Task to carry out:
Please repeat the listing exactly, with every line intact.

Data under study START

First-principles data

We ran r2SCAN meta-GGA on TiW4C5 (20-23) in No. 187 and found that its surface energy is 3.61 J/m².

First-principles data

Co2Fe5 (space group No. 69), (001) biaxial strain, ε = +1.6%; DFT (PBEsol); a 2.833 angstrom; unit cell dimension b 4.025 angstrom; c-axis length 27.40 angstrom; crystallographic density D_x 8.440 g/cm³; mean nearest-neighbor separation 2.409 angstrom; distance from iron to the closest atom in its first coordination shell 2.405 angstrom
Hf3Al4C6 (space group No. 166), (0001) biaxial strain, ε = +1.5%; DFT (r2SCAN) (remark: doubtful: the k-mesh, or the interpolation on it, may be too coarse); density of states within about 0.4 eV of the Fermi energy 0.131 states/eV per atom
CdP2 (space group I4122), +4.5% shear strain between [110] and [001]; DFT (PBE); computed electronic band gap 0.65 eV [experiment: unstrained CdP2 (P43212): band gap = 2.06 eV (single crystal, 300 K)]
CdHgTe2 (space group P4/mmm), +1.5% uniaxial strain along [001]; DFT (r2SCAN); computed electronic band gap 0.00 eV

Data under study END

Answer space:
First-principles data

We ran r2SCAN meta-GGA on TiW4C5 (20-23) in No. 187 and found that its surface energy is 3.61 J/m².

First-principles data

Co2Fe5 (space group No. 69), (001) biaxial strain, ε = +1.6%; DFT (PBEsol); a 2.833 angstrom; unit cell dimension b 4.025 angstrom; c-axis length 27.40 angstrom; crystallographic density D_x 8.440 g/cm³; mean nearest-neighbor separation 2.409 angstrom; distance from iron to the closest atom in its first coordination shell 2.405 angstrom
Hf3Al4C6 (space group No. 166), (0001) biaxial strain, ε = +1.5%; DFT (r2SCAN) (remark: doubtful: the k-mesh, or the interpolation on it, may be too coarse); density of states within about 0.4 eV of the Fermi energy 0.131 states/eV per atom
CdP2 (space group I4122), +4.5% shear strain between [110] and [001]; DFT (PBE); computed electronic band gap 0.65 eV [experiment: unstrained CdP2 (P43212): band gap = 2.06 eV (single crystal, 300 K)]
CdHgTe2 (space group P4/mmm), +1.5% uniaxial strain along [001]; DFT (r2SCAN); computed electronic band gap 0.00 eV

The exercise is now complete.